=== Task 1 ===
In one to three sentences, explain why Milk Co's revenues go from $300 million to $310 million in the text on synergies.
=== Task 2 ===
According to the text on synergies, what is Gaping Maw's new profit margin once the acquisitions happen and no other changes are made?

Think you understand “synergies”? Think again. Most people don’t. Synergies can happen. The boost revenues and profits, but tank profit margin. In fact, math often guarantees it. Here’s an example.

In the Beginning

Consider two standalone companies. Milk Co and Ice Cream Co.

  • Milk Co makes $9 million profit on revenues of $300 million. That’s 3% profit.
  • Ice Cream Co makes $2.5 million on $50 million. That’s 5% profit.
  • Gaping Maw Co is a large food company that makes $80 million on $1 billion in revenues. That’s 8% profit margin.

Enter Maximus Grandeur, Gaping Maw Co’s new CEO. He’s been feeling inadequate in the bedroom, so in a misplaced attempt to shore up his self-esteem and fool himself into believing that he has agency in life, he buys the two companies to feel big and powerful. Publicly, he talks about “synergy.”

Just the Math, Ma’am

The acquisitions happen. He makes no other changes.

Maximus just screwed Gaping Maw’s profit margin. The new profit margin is (all numbers in millions):

($9 milk + $2.5 ice cream + $80 legacy)/($300 milk + $50 ice cream + $1000 legacy) = 6.78%, down from 8%

Let that sink in: for purely mathematical reasons, having nothing to do with actual business operations or performance, consolidating two businesses under an umbrella business mathematically decreased the umbrella company’s profit margins.

BUT WAIT! What about synergy? That was Maximus’s publicly-stated reason for suggesting the acquisition.

The Synergy is Real

The Maximus synergy is for Ice Cream Co to buy all their milk from Milk Co instead of other suppliers. He proclaims this brilliant strategy in the annual report, to rescue the profit margin. He implements.

The new, synergy picture is this: $10 million of purchases that Ice Cream Co would have spent with other milk companies now goes to Milk Co, which will make its normal 3% profit on all those tasty new purchases. Everything else remains the same:

  • Milk Co makes $9.3 million profit on revenues of $310 million. That’s 3% profit.

=== Available data ===
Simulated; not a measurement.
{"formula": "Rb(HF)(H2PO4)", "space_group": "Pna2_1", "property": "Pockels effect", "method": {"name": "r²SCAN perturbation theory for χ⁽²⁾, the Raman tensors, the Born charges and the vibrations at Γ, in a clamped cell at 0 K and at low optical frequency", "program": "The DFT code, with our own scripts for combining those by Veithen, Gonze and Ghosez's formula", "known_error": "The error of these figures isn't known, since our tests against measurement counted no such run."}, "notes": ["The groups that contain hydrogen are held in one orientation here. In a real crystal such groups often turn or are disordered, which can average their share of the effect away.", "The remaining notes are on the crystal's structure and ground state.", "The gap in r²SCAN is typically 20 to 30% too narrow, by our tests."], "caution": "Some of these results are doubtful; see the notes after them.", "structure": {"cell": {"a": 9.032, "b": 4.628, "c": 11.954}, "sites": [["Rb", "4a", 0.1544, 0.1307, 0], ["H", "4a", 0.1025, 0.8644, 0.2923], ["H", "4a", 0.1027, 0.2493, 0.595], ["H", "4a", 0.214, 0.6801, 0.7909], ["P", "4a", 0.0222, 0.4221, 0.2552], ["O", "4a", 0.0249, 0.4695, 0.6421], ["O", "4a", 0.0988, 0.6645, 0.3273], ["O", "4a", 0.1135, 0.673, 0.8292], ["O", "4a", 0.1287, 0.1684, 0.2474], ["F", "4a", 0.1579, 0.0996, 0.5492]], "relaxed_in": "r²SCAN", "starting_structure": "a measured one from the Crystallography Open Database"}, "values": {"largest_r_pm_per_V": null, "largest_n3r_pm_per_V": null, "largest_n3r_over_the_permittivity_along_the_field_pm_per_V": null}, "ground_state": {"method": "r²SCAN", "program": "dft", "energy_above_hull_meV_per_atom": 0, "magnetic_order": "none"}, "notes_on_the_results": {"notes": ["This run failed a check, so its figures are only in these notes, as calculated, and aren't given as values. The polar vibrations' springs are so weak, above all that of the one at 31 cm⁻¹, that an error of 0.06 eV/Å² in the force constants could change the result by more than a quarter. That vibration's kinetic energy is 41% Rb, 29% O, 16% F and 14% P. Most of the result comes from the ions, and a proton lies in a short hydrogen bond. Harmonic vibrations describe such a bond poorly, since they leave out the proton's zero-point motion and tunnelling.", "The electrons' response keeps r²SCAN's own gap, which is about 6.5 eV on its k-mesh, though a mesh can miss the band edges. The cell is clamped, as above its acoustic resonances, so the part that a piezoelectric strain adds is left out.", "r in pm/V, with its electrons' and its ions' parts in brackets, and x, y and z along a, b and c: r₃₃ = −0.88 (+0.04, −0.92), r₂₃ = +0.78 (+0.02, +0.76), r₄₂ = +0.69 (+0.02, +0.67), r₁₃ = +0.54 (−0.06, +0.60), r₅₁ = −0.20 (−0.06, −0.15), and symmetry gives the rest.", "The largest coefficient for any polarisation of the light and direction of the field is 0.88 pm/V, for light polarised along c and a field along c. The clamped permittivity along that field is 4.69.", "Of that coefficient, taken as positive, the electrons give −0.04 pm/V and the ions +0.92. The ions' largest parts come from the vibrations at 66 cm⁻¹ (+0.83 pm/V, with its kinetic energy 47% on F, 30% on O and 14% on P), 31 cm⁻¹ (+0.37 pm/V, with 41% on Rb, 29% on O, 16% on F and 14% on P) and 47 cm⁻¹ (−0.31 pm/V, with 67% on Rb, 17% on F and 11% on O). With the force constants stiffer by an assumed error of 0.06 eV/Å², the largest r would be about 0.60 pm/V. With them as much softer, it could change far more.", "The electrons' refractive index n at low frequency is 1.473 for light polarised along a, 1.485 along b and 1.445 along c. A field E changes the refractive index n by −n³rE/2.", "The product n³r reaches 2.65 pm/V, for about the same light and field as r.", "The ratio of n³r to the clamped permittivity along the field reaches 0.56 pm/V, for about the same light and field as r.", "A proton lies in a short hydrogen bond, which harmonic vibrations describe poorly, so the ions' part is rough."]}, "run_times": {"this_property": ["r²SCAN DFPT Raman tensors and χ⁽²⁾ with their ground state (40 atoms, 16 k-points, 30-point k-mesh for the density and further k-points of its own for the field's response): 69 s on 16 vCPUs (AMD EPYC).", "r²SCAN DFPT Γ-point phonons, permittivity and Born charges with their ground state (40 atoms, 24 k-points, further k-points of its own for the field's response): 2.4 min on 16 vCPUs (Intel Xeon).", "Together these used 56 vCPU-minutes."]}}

=== Written solution 1 ===
Under the synergy plan, Ice Cream Co buys all its milk from Milk Co instead of other suppliers. The $10 million of purchases it would have spent with other milk companies therefore now goes to Milk Co.

=== Written solution 2 ===
The new profit margin is 6.78%.